A reorder point is the inventory level at which you should place a new purchase order. When your stock hits this number, it's time to reorder so new inventory arrives before you run out.

For Amazon FBA sellers, reorder points are critical. A stockout doesn't just mean lost sales — it means lost organic ranking, which can take weeks to recover. Lead times for imported goods are typically 30–90 days, making accurate reorder calculations essential.

How to Calculate Your Reorder Point

The basic formula is:

Reorder Point = (Avg Daily Sales × Lead Time Days) + Safety Stock

Worked example: You sell 15 units/day, your lead time from China is 45 days, and you want 10 buffer days of safety stock:

  • Demand during lead time: 15 × 45 = 675 units
  • Safety stock: 15 × 10 = 150 units
  • Reorder point: 675 + 150 = 825 units

Understanding Your Results

Your reorder point is the sum of expected demand during lead time plus a safety buffer. Here are some benchmarks for Amazon FBA sellers:

  • Buffer days: 7–14 days is typical for domestic suppliers; 14–30 days for overseas suppliers
  • Service level: 95% is the recommended starting point — it covers most demand variability without excessive overstock
  • Lead time: Include all delays — supplier production, ocean freight, customs, Amazon receiving (which can take 1–2 weeks during peak)
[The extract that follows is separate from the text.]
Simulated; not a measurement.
{"formula": "Sr3GeCl2", "space_group": "Immm", "property": "refractive index and optical absorption", "method": {"name": "r²SCAN+rVV10 by independent particles, moved to HSE06's gap, without excitons, local fields, phonons or spin–orbit coupling", "program": "dft", "known_error": "In our tests on 54 crystals with direct gaps over 1.2 eV, it missed the refractive index measured below the gap by 3% on average, while Abbe numbers were about a quarter too high, and absorption near the edge was often only half the measured."}, "notes": ["Coordinates of k are in the reciprocal axes of the conventional cell."], "caution": "Some of these results are doubtful; see the notes after them.", "values": {"refractive_index_at_long_wavelengths": 3.09, "electronic_permittivity": 9.53, "refractive_index_at_589_nm": 2.73, "refractive_index_at_589_nm_by_polarisation": {"along a": 1.97, "along b": 3.0, "along c": 3.1}, "birefringence_at_long_wavelengths": 0.618, "birefringence_at_589_nm": 1.13, "abbe_number": null, "onset_of_direct_absorption_at_1_per_μm_eV": 0.49, "onset_above_band_gap_eV": 0.09, "onset_of_direct_absorption_at_10_per_μm_eV": 1.43, "direct_absorption_at_589_nm_per_μm": 24, "efficiency_of_an_ideal_solar_cell_0.5_μm_thick_by_direct_absorption_percent": 9.5}, "structure": {"cell": {"a": 4.535, "b": 6.142, "c": 13.213}, "sites": [["Sr", "2a", 0, 0, 0], ["Sr", "4i", 0, 0, 0.3465], ["Ge", "2d", 0.5, 0, 0.5], ["Cl", "4j", 0.5, 0, 0.1732]], "relaxed_in": "r²SCAN+rVV10", "starting_structure": "a calculated one, made by putting other elements into a structure from the Materials Project or the Crystallography Open Database and relaxing it with the learned potential PET-OMat"}, "ground_state": {"method": "r²SCAN+rVV10", "program": "dft", "energy_above_hull_meV_per_atom": 32, "magnetic_order": "none"}, "notes_on_the_results": {"notes": ["Every transition is moved up by 0.26 eV, which makes the least direct gap 0.48 eV, as in HSE06. The band gap in HSE06 is 0.40 eV, and without phonons nothing is absorbed between the two.", "The transition across r²SCAN+rVV10's least direct gap, at the zone-boundary point k = (0, 0, 1), is weak: its Kane energy 2|p|²/m is 0.47 eV, as a mean over polarisations (1.4 along a, 0.00 along b and 0.00 along c). The first transition at that point whose mean Kane energy is 1 eV or more lies 2.12 eV higher.", "Some polarisation reaches 1 per μm at 0.48 eV, and at 0.86 eV all of them do, a spread of 0.39 eV. By axis, it is first reached at 0.48 eV along a, 0.86 eV along b and 0.82 eV along c.", "Up to 7 eV, the mean ε₂, smoothed by 0.1 eV, has peaks of 6.4 at 2.0 eV, 6.7 at 3.2 eV and 4.5 at 5.8 eV.", "Light of 589 nm lies above the direct gap, so the index there is the real part of a complex one, which we haven't tested and which can change fast with the wavelength. The mean index doesn't rise from 656 nm to 486, where it is 3.02 and 2.44, so it has no Abbe number.", "Sunlight (AM1.5G) offers 67.0 mA/cm² above the band gap of 0.40 eV, of which a film 500 nm thick on a mirror, with no reflection at its front, absorbs 66.2 by direct transitions. With only the radiative loss of a perfect absorber with that gap, a film's efficiency would be 9.5%. That is as uncertain as the absorption near the edge.", "The shift exceeds the gap that it corrects, so the strength of the absorption near the edge is uncertain.", "Where absorption is strong near so narrow a direct gap, a small error in that gap changes the index greatly, even at long wavelengths. So the index, the permittivity and any birefringence may be far off.", "The onsets share the error of HSE06's gap. In our tests on 27 semiconductors to which it gave under 1 eV, HSE06 missed the measured gap by 0.2 eV on average.", "The remaining notes are on the crystal's structure and ground state.", "In r²SCAN+rVV10, a gap as narrow as this crystal's is often half the real one, or less."]}, "run_times": {"this_property": ["HSE06 single point with band energies, 2 runs (6 atoms, 72 k-points): 12 s (bands at 1 k-point) and 20 s (bands at 4 k-points) on 16 vCPUs.", "r²SCAN+rVV10 single point with independent-particle optics (6 atoms, 320 k-points, 160-point k-mesh for the optics, 77 bands, k·p interpolation between the k-points): 43 s on 4 vCPUs (Intel Xeon).", "r²SCAN+rVV10 single point with independent-particle optics (6 atoms, 320 k-points, 1 k-point for the optics, 24 empty bands): 51 s on 4 vCPUs (Intel Xeon).", "Together these used 15 vCPU-minutes."]}}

Frequently Asked Questions

A reorder point is the specific inventory quantity that triggers a new purchase order. When your available stock drops to or below this number, it’s time to order more. The goal is to have new inventory arrive just before you run out, accounting for lead time and demand variability.

Pull your unit sales from Seller Central for the last 30–90 days and divide by the number of days. Use a longer period (60–90 days) for products with variable demand, and a shorter period (30 days) for products with consistent sales. Exclude any days where you were out of stock, as they would skew the average downward.
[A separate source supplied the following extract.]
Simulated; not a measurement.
{"formula": "K2NaAlF6", "space_group": "Fm-3m", "property": "Seebeck coefficient against doping and temperature", "of": {"carriers": "holes"}, "method": {"name": "Boltzmann equation at a constant relaxation time, on HSE06's bands with spin–orbit coupling, as our own script fitted them to its levels and r²SCAN's", "program": "The DFT code and BoltzTraP2 26.3.1", "known_error": "In our only tests with gaps over 1 eV in r²SCAN, on three oxides and TiCoSb, whose gaps reach 2.2 eV, it fell short of all 14 measured coefficients, typically by a third."}, "notes": ["BoltzTraP2 interpolated the bands from 37 k-points that symmetry leaves distinct, and misses further points near the edges by about 1 meV.", "Each mass is that of one parabolic band with as many holes and the same conductivity or Seebeck coefficient.", "While one sign of carrier conducts, the coefficient depends on how the relaxation time changes with energy, and not on its length. The second set of values has scattering in proportion to the density of states, which in doped crystals missed measurements by more, nearly always falling short, and sometimes had the wrong sign.", "Doping only moves the Fermi level in the static crystal's bands, which is crude at 10²¹ per cm³. Phonon drag and polarons are left out, and whether the crystal can be so doped or so heated isn't calculated.", "The remaining notes are on the crystal's structure and ground state.", "The gap of a halide in r²SCAN is typically 25 to 35% too narrow, by our tests."], "caution": "Some of these results are doubtful; see the notes after them.", "values": {"net_doping_per_cm3": [1e+18, 1e+19, 1e+20, 1e+21], "seebeck_coefficient_microvolt_per_K": {"300 K": [826, 628, 430, 233], "600 K": [875, 676, 478, 279], "900 K": [900, 702, 503, 304]}, "seebeck_coefficient_with_scattering_by_density_of_states_microvolt_per_K": {"300 K": [786, 587, 391, 204], "600 K": [855, 657, 458, 261], "900 K": [890, 692, 494, 295]}, "conductivity_over_relaxation_time_1e18_per_ohm_m_s": {"300 K": [0.0052, 0.052, 0.52, 5.1], "600 K": [0.0041, 0.041, 0.41, 4.0], "900 K": [0.0032, 0.032, 0.32, 3.1]}, "fermi_level_below_the_valence_band_top_eV": {"300 K": [-0.18, -0.12, -0.06, 0.0], "600 K": [-0.42, -0.31, -0.19, -0.06], "900 K": [-0.68, -0.5, -0.32, -0.14]}, "conductivity_mass_in_electron_masses": {"300 K": [5.4, 5.4, 5.5, 5.5], "600 K": [6.9, 6.9, 6.9, 7.1], "900 K": [8.8, 8.8, 8.9, 9.1]}, "seebeck_mass_in_electron_masses": {"300 K": [13, 13, 13, 13], "600 K": [9.6, 9.6, 9.5, 9.2], "900 K": [7.8, 7.8, 7.8, 7.6]}, "highest_power_factor_over_relaxation_time_1e10_W_per_m_K2_s": {"300 K": 28, "600 K": 31, "900 K": 29}, "doping_at_that_power_factor_per_cm3": {"300 K": 1e+21, "600 K": 1e+21, "900 K": 1e+21}, "seebeck_coefficient_at_that_power_factor_microvolt_per_K": {"300 K": 233, "600 K": 279, "900 K": 304}, "gap_of_these_bands_eV": 9.49}, "structure": {"cell": {"a": 8.084}, "sites": [["K", "8c", 0.25, 0.25, 0.25], ["Na", "4a", 0, 0, 0], ["Al", "4b", 0.5, 0.5, 0.5], ["F", "24e", 0.2758, 0, 0]], "relaxed_in": "r²SCAN", "starting_structure": "a measured one from the Crystallography Open Database"}, "ground_state": {"method": "r²SCAN", "program": "dft", "energy_above_hull_meV_per_atom": 0, "magnetic_order": "none"}, "notes_on_the_results": {"notes": ["The holes are so heavy that they may hop rather than move in bands, which the calculation assumes.", "The bands are r²SCAN's, corrected by a fit to HSE06's own levels at 38 k-points. Near the edges the fit misses a point that is left out of it by about 1 meV, on average.", "The bands have a gap of 9.49 eV, against a gap of 8.18 eV in r²SCAN with spin–orbit coupling.", "Within 0.3 eV of their top, the valence bands have maxima at Γ (one valley, shared by 2 bands) and at Γ (one valley, 0.04 eV lower).", "The highest power factor is sought among the dopings of 10¹⁷ to 10²¹ per cm³ that give the coefficient the carriers' own sign, and leave the Fermi level within 0.5 eV of the gap. At 300, 600 and 900 K it is still rising at one of those limits."]}, "run_times": {"this_property": ["r²SCAN+SOC single point with band energies, 3 runs (10 atoms, 4×4×4 k-mesh): from 7 s (bands at 8 k-points) to 14 s (bands at 7 k-points) on 4 vCPUs (AMD EPYC), summing to 32 s.", "r²SCAN+SOC single point with band energies (10 atoms, 4×4×4 k-mesh, bands at 38 k-points): 6 s on 16 vCPUs (AMD EPYC).", "Gaussian-process model of a hybrid's correction to the bands, 3 runs: 1 s each on 4 vCPUs, summing to 3 s.", "HSE06+SOC single point with band energies, 2 runs (10 atoms, 4×4×4 k-mesh, light settings): 34 s (bands at 12 k-points) and 55 s (bands at 18 k-points) on 16 vCPUs (AMD EPYC).", "BoltzTraP2, band interpolation and Boltzmann transport (10 atoms, 10 bands, 37 irreducible k-points): 8 s on 4 vCPUs (Intel Xeon).", "BoltzTraP2, band interpolation and search for valleys (10 atoms, 10 bands, 37 irreducible k-points): 3 s on 4 vCPUs (Intel Xeon).", "Together these used 28 vCPU-minutes."]}}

For most Amazon FBA sellers, 95% is the sweet spot. It provides strong protection against stockouts without requiring excessive safety stock. Use 97.5% or 99% for your best-selling products where a stockout would be devastating, and 90% for slower-moving SKUs where carrying cost matters more.
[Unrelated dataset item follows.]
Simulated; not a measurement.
{"formula": "YAsP4", "space_group": "P2_1/m", "property": "dielectric response", "method": {"name": "r²SCAN perturbation theory, at 0 K", "program": "dft", "known_error": "In our tests against measurements, in r²SCAN, electronic permittivities of main-group and closed-shell compounds were typically 4% too high (65 crystals), and static ones under 20 were 4% off (85, mostly measured at room temperature)."}, "notes": ["In our tests on crystals that have gaps under 1.5 eV and no Pb or Bi, the electronic permittivity was up to 40% off.", "The indices and the reflectance, at normal incidence, hold well below the gap and above the vibrations, and the polarisability is by Clausius and Mossotti's relation. A single permittivity is a mean over directions, and the single index and the reflectance follow from the mean electronic permittivity. The principal indices are listed lowest first, and the birefringence is their spread.", "Tensors have x along a and y in the plane of a and b, and a Born tensor is that of the atom at its site's listed position, with a row for each direction of the field. An element's sites are numbered in the structure's order.", "The listed frequencies are harmonic, at Γ and transverse, with each degenerate set given once. Stability away from Γ wasn't calculated."], "caution": "Some of these results are doubtful; see the notes after them.", "structure": {"cell": {"a": 5.004, "b": 9.553, "c": 5.418, "beta": 101.84}, "sites": [["Y", "2e", 0.014, 0.25, 0.1562], ["As", "2e", 0.7368, 0.25, 0.6109], ["P", "4f", 0.2887, 0.0255, 0.9042], ["P", "4f", 0.3827, 0.0886, 0.5481]], "relaxed_in": "r²SCAN", "starting_structure": "a calculated one, made by putting other elements into a structure from the Materials Project or the Crystallography Open Database and relaxing it with the learned potential PET-OMat"}, "values": {"static_permittivity": 13.7, "electronic_permittivity": 11.9, "ionic_permittivity": 1.88, "refractive_index": 3.44, "principal_refractive_indices": [3.359, 3.411, 3.562], "birefringence": 0.203, "reflectance_below_the_gap": 0.303, "electronic_polarisability_Å3_per_formula_unit": 23.7, "static_permittivity_tensor": [[14.9, 0, -0.7], [0, 13.4, 0], [-0.7, 0, 12.9]], "electronic_permittivity_tensor": [[12.0, 0, -0.7], [0, 11.6, 0], [-0.7, 0, 12.0]], "born_charges_e": [{"site": "Y", "mean": 2.61, "tensor": [[3.11, 0, 0.21], [0, 2.51, 0], [0.21, 0, 2.22]]}, {"site": "As", "mean": -0.79, "tensor": [[-0.86, 0, 0.02], [0, -0.65, 0], [0.47, 0, -0.84]]}, {"site": "P1", "mean": -1.12, "tensor": [[-0.95, -0.25, 0.57], [-0.12, -1.4, -0.31], [0.33, -0.11, -1.0]]}, {"site": "P2", "mean": 0.21, "tensor": [[-0.17, 0.48, -0.68], [0.48, 0.47, 0.25], [-0.67, 0.09, 0.32]]}], "infrared_active_frequencies_cm-1": [112, 116, 125, 148, 149, 173, 190, 212, 222, 223, 254, 338, 355, 466, 467], "permittivity_that_each_adds": [0.02, 0.01, 0.23, 0.58, 0.01, 0.1, 0.15, 0.0, 0.01, 0.48, 0.14, 0.06, 0.0, 0.0, 0.1], "other_optical_frequencies_cm-1": [93, 100, 122, 154, 156, 190, 240, 255, 282, 287, 348, 376, 436, 442, 458, 467, 482, 495], "highest_polar_longitudinal_frequency_cm-1": 472}, "ground_state": {"method": "r²SCAN", "program": "dft", "energy_above_hull_meV_per_atom": 15, "magnetic_order": "none"}, "notes_on_the_results": {"notes": ["The k-mesh may be coarse for the vibrations. It wasn't refined further, since a small error in their forces would change the static permittivity by under 4%.", "The least direct gap is only 0.93 eV in r²SCAN, whose gaps are usually too narrow, so the electronic permittivity and the figures that grow with it may be too large. In our tests r²SCAN's ε∞ was 7% above measurement in GaAs, but 29% in Cu₂O, whose band edge has d states.", "Of the 1.88 that the ions add to the mean permittivity, 0.58 comes from the vibration at 148 cm⁻¹ (kinetic energy 42% Y, 31% P and 28% As), 0.48 from that at 223 cm⁻¹ (68% P and 30% Y) and 0.23 from that at 125 cm⁻¹ (40% As, 39% P and 22% Y). The polar vibrations' mean frequency, weighted by what each adds and taken over inverse squares, is 173 cm⁻¹.", "The lowest optical vibration's kinetic energy is 52% As, 35% Y and 13% P, and the highest one's 99% P.", "The structure's symmetry forbids piezoelectricity.", "The remaining notes are on the crystal's structure and ground state.", "In r²SCAN, a gap as narrow as this crystal's is often half the real one, or less."]}, "run_times": {"this_property": ["r²SCAN DFPT Γ-point phonons, permittivity and Born charges with their ground state (12 atoms, 108 k-points, further k-points of its own for the field's response): 5.6 min on 4 vCPUs (Intel Xeon Platinum 8488C)."]}}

Total lead time includes: supplier production time (7–30 days), shipping to your prep center or Amazon (2–45 days depending on method), prep and labeling (1–3 days), shipping to Amazon FC (3–7 days), and Amazon receiving (3–14 days). Add these up for your realistic total lead time.

Stocking out on Amazon triggers a cascade of negative effects: your listing loses the Buy Box, your organic search ranking drops, your PPC campaigns pause, and competitors gain market share. Recovery can take 2–4 weeks of sales velocity to return to previous ranking, making prevention through proper reorder points far cheaper than the alternative.